And as noted by a CDC researcher in the aforementioned study, the predilection for super-sweet tastes starts early, and only increases as the child ages, potentially leading down a path towards poor health.
Reasonably, even parents with currently healthy children are reluctant to support them in fully indulging in the spoils of their trick-or-treating, while others may suffer from compulsive and uncontrollable eating themselves, making a plastic pumpkin full of landmines for struggling parents to trip over. Some parents have long had disciplined systems for handling Halloween candy.
Some parents, like my own mom, simply made the candy disappear faster than I was keeping track of: Every time I saw the giant plastic pumpkin, there was less candy inside. Others try to limit the candy to one piece per night, in hopes that the kids ultimately get tired of it altogether (and maybe it becomes the candy given out next year).
Yet other parents prefer to opt out of Halloween altogether which, of course, comes at a loss for the children, who miss out on seeing their classmates in their colorful and creative costumes, laughing and playing and meeting neighbors.Even trading candy afterwards can be an incredibly memorable experience for them.
For instance, my oldest (now approaching her teen years) will gladly tell you how one of her favorite early memories is being four, dressed up as Minnie Mouse and handing out candy to the older neighborhood children who came to our door. Neighbors who were taking their own children around to trick-or-treat would reach in their own pocket and hand her candy, and she’d beam with joy as she put it in her own little pumpkin.

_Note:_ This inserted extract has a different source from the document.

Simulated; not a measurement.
{"series": "A molecule breaks one of a surface atom's bonds (the etchant: HF; the proton's relay: NH₃; the surface: amorphous SiO₂ with 4.1 OH per nm²; the site: 1; the bond: to *O (a back bond); the atom's bonds to the solid: 3)", "what_changes": "the atom's end groups", "about": "These values are gathered from the members' own records, and the series may have further members that aren't given here. A pair of members is compared in the methods that have both. The methods disagree on it if two put it in opposite orders, each by more than any stated margin, and it's otherwise too close to tell if one is within that margin. Signs are counted likewise. A percentage is null where the mean size is within the margin. Agreement between methods doesn't show that they're right.", "quantities": [{"quantity": "the barrier from the lowest earlier minimum on the surface to the saddle, in eV", "methods_and_checks": ["Plane-wave PAW DFT on slabs in the DFT code, with no zero-point terms. A learned potential proposed the structures, r²SCAN+rVV10 converged them, and any other method is a single point on those. Where 19 saddles from the same search were set against experiments, mostly for small molecules on silicon and metals, r²SCAN+rVV10's energy from the gas was off by 0.38 eV on average (76% of their mean size), and too low in 18. Against seven measured activation energies of eliminations from silanes, halodisilanes and germanes in the gas, r²SCAN+rVV10 with zero-point terms was off by 0.18 eV on average (8%), and missed our mark on the changes between like reactions (0.28 eV off, or about 100% of their mean size). On those 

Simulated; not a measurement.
{"formula": "La2SnS5", "space_group": "Pbam", "property": "phonon spectrum", "method": {"name": "harmonic phonons by finite displacements in r²SCAN", "program": "The DFT code for the forces and phonopy 4.13 for the interpolation, with our own scripts for the force constants and sums", "known_error": "In our tests of r²SCAN on insulators without moments, the highest optical frequency at Γ, without any longitudinal shift, was typically 1.3% from the measured one (91 crystals) and the entropy at 298 K 1.2% (62), with nine in ten within about 6 and 4%, but one soft polar mode was 30% too low."}, "notes": ["The force constants are from frozen waves at 12 distinct wavevectors, on a superlattice that is at least 15 Å across.", "The sums over the modes are given whether or not the crystal survives to each temperature, and leave out anharmonicity and thermal expansion.", "An instability between the calculated wavevectors could be missed, as could a weak one to a uniform strain.", "The Debye temperature is that of a Debye spectrum with the same mean frequency, and can lie far from the usual one, which rests on the sound waves.", "Wavevectors q are in the reciprocal axes of the conventional cell.", "The values leave out spin–orbit coupling."], "caution": "Some of these results are doubtful; see the notes after them.", "values": {"has_imaginary_modes": false, "highest_frequency_cm-1": 332, "optical_frequencies_at_gamma_cm-1": [49, 59, 67, 69, 79, 81, 87, 90, 93, 103, 111, 115, 120, 135, 136, 149, 154, 156, 158, 187, 187, 187, 190, 193, 197, 207, 219, 222, 223, 226, 226, 228, 245, 247, 255, 261, 272, 281, 281, 283, 286, 297, 303, 304, 325], "frequencies_at_zone_boundary_cm-1": {"q = (0, 1/2, 0)": [31, 31, 44, 44, 70, 70, 78, 78, 78, 78, 84, 84, 98, 98, 118, 118, 144, 144, 152, 152, 155, 155, 188, 188, 192, 192, 195, 195, 221, 221, 223, 223, 228, 228, 240, 240, 254, 254, 275, 275, 282, 282, 289, 289, 300, 300, 323, 323], "q = (1/2, 0, 0)": [36, 36, 58, 58, 70, 70, 75, 75, 83, 83, 96, 96, 102, 102, 110, 110, 134, 134, 146, 146, 171, 171, 189, 189, 192, 192, 195, 195, 202, 202, 216, 216, 239, 239, 243, 243, 251, 251, 276, 276, 281, 281, 290, 290, 301, 301, 317, 317], "q = (1/2, 1/2, 0)": [56, 56, 58, 58, 66, 66, 67, 67, 89, 89, 96, 96, 99, 99, 105, 105, 136, 136, 146, 146, 167, 167, 189, 189, 190, 190, 193, 193, 203, 203, 219, 219, 238, 238, 243, 243, 261, 261, 261, 261, 281, 281, 298, 298, 304, 304, 314, 314], "q = (1/2, 1/2, 1/2)": [70, 70, 77, 77, 79, 79, 91, 91, 97, 97, 111, 111, 127, 127, 142, 142, 145, 145, 154, 154, 170, 170, 170, 170, 201, 201, 208, 208, 211, 211, 230, 230, 230, 230, 233, 233, 254, 254, 257, 257, 285, 285, 286, 286, 298, 298, 303, 303], "q = (0, 0, 1/2)": [71, 74, 77, 77, 78, 82, 90, 95, 96, 97, 97, 115, 120, 133, 139, 144, 146, 151, 153, 153, 164, 164, 167, 168, 202, 202, 212, 215, 218, 219, 220, 221, 225, 230, 241, 242, 256, 259, 263, 266, 267, 276, 279, 283, 290, 292, 312, 318], "q = (1/2, 0, 1/2)": [71, 71, 77, 77, 78, 78, 92, 92, 95, 95, 107, 107, 133, 133, 142, 142, 144, 144, 154, 154, 169, 169, 170, 170, 202, 202, 204, 204, 214, 214, 225, 225, 235, 235, 238, 238, 247, 247, 262, 262, 278, 278, 291, 291, 297, 297, 304, 304], "q = (0, 1/2, 1/2)": [73, 73, 76, 76, 82, 82, 91, 91, 97, 97, 106, 106, 130, 130, 142, 142, 144, 144, 152, 152, 166, 166, 169, 169, 203, 203, 215, 215, 218, 218, 221, 221, 226, 226, 241, 241, 255, 255, 263, 263, 279, 279, 281, 281, 288, 288, 315, 315]}, "dispersion_cm-1": {"(ζ, 0, 0)": {"ζ = 0": [0, 0, 0, 49, 59, 67, 69, 79, 81, 87, 90, 93, 103, 111, 115, 120, 135, 136, 149, 154, 156, 158, 187, 187, 187, 190, 193, 197, 207, 219, 222, 223, 226, 226, 228, 245, 247, 255, 261, 272, 281, 281, 283, 286, 297, 303, 304, 325], "ζ = 1/4*": [22, 24, 32, 52, 68, 69, 74, 76, 78, 89, 89, 100, 101, 107, 114, 114, 134, 135, 148, 149, 163, 167, 187, 189, 189, 190, 195, 196, 208, 210, 211, 221, 228, 238, 238, 240, 251, 259, 262, 275, 279, 281, 283, 293, 296, 303, 312, 323], "ζ = 1/2": [36, 36, 58, 58, 70, 70, 75, 75, 83, 83, 96, 96, 102, 102, 110, 110, 134, 134, 146, 146, 171, 171, 189, 189, 192, 192, 195, 195, 202, 202, 216, 216, 239, 239, 243, 243, 251, 251, 276, 276, 281, 281, 290, 290, 301, 301, 317, 317]}, "(0, ζ, 0)": {"ζ = 0": [0, 0, 0, 49, 59, 67, 69, 79, 81, 87, 90, 93, 103, 111, 115, 120, 135, 136, 149, 154, 156, 158, 187, 187, 187, 190, 193, 197, 207, 219, 222, 223, 226, 226, 228, 245, 247, 255, 261, 272, 281, 281, 283, 286, 297, 303, 304, 325], "ζ = 1/4*": [16, 23, 33, 47, 60, 66, 73, 78, 79, 86, 87, 92, 102, 102, 115, 120, 140, 141, 148, 155, 155, 157, 187, 189, 189, 192, 194, 197, 220, 221, 222, 225, 227, 228, 229, 243, 243, 261, 266, 274, 281, 282, 283, 286, 299, 300, 309, 331], "ζ = 1/2": [31, 31, 44, 44, 70, 70, 78, 78, 78, 78, 84, 84, 98, 98, 118, 118, 144, 144, 152, 152, 155, 155, 188, 188, 192, 192, 195, 195, 221, 221, 223, 223, 228, 228, 240, 240, 254, 254, 275, 275, 282, 282, 289, 289, 300, 300, 323, 323]}, "(0, 0, ζ)": {"ζ = 0": [0, 0, 0, 49, 59, 67, 69, 79, 81, 87, 90, 93, 103, 111, 115, 120, 135, 136, 149, 154, 156, 158, 187, 187, 187, 190, 193, 197, 207, 219, 222, 223, 226, 226, 228, 245, 247, 255, 261, 272, 281, 281, 283, 286, 297, 303, 304, 325], "ζ = 1/4": [56, 60, 62, 68, 78, 87, 89, 90, 94, 100, 101, 111, 114, 116, 119, 130, 132, 138, 140, 142, 155, 159, 161, 168, 202, 204, 205, 212, 215, 219, 223, 228, 233, 235, 238, 245, 248, 253, 268, 272, 278, 278, 288, 291, 291, 302, 305, 319], "ζ = 1/2": [71, 74, 77, 77, 78, 82, 90, 95, 96, 97, 97, 115, 120, 133, 139, 144, 146, 151, 153, 153, 164, 164, 167, 168, 202, 202, 212, 215, 218, 219, 220, 221, 225, 230, 241, 242, 256, 259, 263, 266, 267, 276, 279, 283, 290, 292, 312, 318]}}, "density_of_states": {"bin_width_cm-1": 20, "percent_of_modes": [0, 1, 2, 9, 10, 6, 7, 9, 5, 3, 12, 10, 5, 6, 10, 5, 0]}, "mean_frequency_cm-1": 181, "mean_frequency_by_element_cm-1": {"La": 108, "Sn": 128, "S": 221}, "debye_temperature_of_the_mean_frequency_K": 348, "widest_gap_cm-1": 0, "zero_point_energy_meV_per_atom": 33.7, "vibrational_free_energy_meV_per_atom": {"50 K": 33, "100 K": 30, "200 K": 12, "298 K": -17, "600 K": -146, "1000 K": -377}, "vibrational_entropy_J_per_K_mol_atoms": {"50 K": 3.2, "100 K": 10.5, "200 K": 23.2, "298 K": 32.2, "600 K": 48.9, "1000 K": 61.5}, "isochoric_heat_capacity_J_per_K_mol_atoms": {"50 K": 6.5, "100 K": 14.7, "200 K": 21.3, "298 K": 23.2, "600 K": 24.5, "1000 K": 24.8}, "isochoric_specific_heat_at_298_K_J_per_g_K": 0.333, "mean_on_site_force_constant_N_per_m": {"La": 113, "Sn": 146, "S": 100}, "rms_displacement_along_one_axis_at_298_K_Å": null, "rms_displacement_along_one_axis_at_0_K_Å": null, "rms_displacement_by_axis_at_298_K_Å": null}, "structure": {"cell": {"a": 7.978, "b": 11.352, "c": 4.024}, "sites": [["La", "4g", 0.0742, 0.3312, 0], ["Sn", "2b", 0, 0, 0.5], ["S", "2d", 0, 0.5, 0.5], ["S", "4g", 0.1867, 0.0697, 0], ["S", "4h", 0.1431, 0.7987, 0.5]], "relaxed_in": "r²SCAN", "starting_structure": "a calculated one from the Materials Project"}, "ground_state": {"method": "r²SCAN", "program": "dft", "energy_above_hull_meV_per_atom": 0, "magnetic_order": "none"}, "notes_on_the_results": {"notes": ["With so small a gap the electrons are smeared by 0.15 eV, as a metal's are, which can put some of them across it.", "The band gap in r²SCAN is too small for Born charges, so the LO–TO splitting is left out near Γ, and the top of each band of modes may be too low. So may the highest frequency, and any gap between the bands may be too wide or not be real.", "No mode is imaginary at the wavevectors that were calculated. Between them the interpolation dips to 8i cm⁻¹ in a few modes, which is probably its own error. Calculated directly at q = (1/6, 1/6, 0), where it gave 8i, the lowest mode is 21 cm⁻¹.", "The zone's boundary is listed only where a wave doubles the cell. The softest mode there has 59% of its kinetic energy on La, 24% on S and 17% on Sn, and moves the atoms mostly along a. La moves furthest.", "The spectrum has no gap wider than 6 cm⁻¹.", "The displacements are unsettled and may be far off, and the sums at 50 to 200 K are less sure than the rest, since they rest on the longest waves, which the interpolation makes too soft.", "The dispersion's lines are in the reciprocal axes of the conventional cell, and run from Γ up to the wave that doubles the primitive cell. A point with * is interpolated, which is least sure for the lowest branches, and can make a real mode imaginary. Here the interpolation may well make the lowest modes too soft. Without the LO–TO splitting, its longitudinal modes may be too low at ζ = 0, and any interpolated point is less sure.", "The remaining notes are on the crystal's structure and ground state.", "In r²SCAN, a gap as narrow as this crystal's is often half the real one, or less."]}, "run_times": {"this_property": ["r²SCAN single point, 116 runs: from 22 s (16 atoms, 384 k-points) to 5.7 min (96 atoms, 42 k-points) on 16 vCPUs (AMD EPYC), summing to 5.1 h.", "phonopy, phonon spectrum and thermal properties from given force constants (16 atoms): 2 s on 4 vCPUs (AMD EPYC).", "phonopy, phonon density of states from given force constants (16 atoms): 2 s on 4 vCPUs (AMD EPYC).", "phonopy, phonon dispersion from given force constants (16 atoms): 2 s on 4 vCPUs (AMD EPYC).", "Together these used 82 vCPU-hours."]}}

Halloween, despite the junk food concerns in modern-day America, is a time for the community to come together, even if it’s in full costume and involves sticking your hand in a bowl full of peeled grapes masquerading as eyeballs.
If the candy causes you concern, though, invite The Switch Witch over: Much like how Santa Claus takes your cookies and milk and brings you toys, the Switch Witch takes your Halloween candy that you’ve left out and replaces it with the same. You can even incentivize it by inviting your children to take out a handful of their favorite treats, and then setting the rest out for sacrificing to the Switch Witch for something they’ll enjoy for longer than the candy.
Halloween is a day intended for children to dress up and have fun, but nowadays it might be time to start redefining what that “fun” entails. We can preserve the spirit of the holiday while encouraging moderation or, even, reducing the attachment to sweet tastes altogether. And, if we need to ask for a little help from a friendly Switch Witch, I can’t think of a better holiday for that.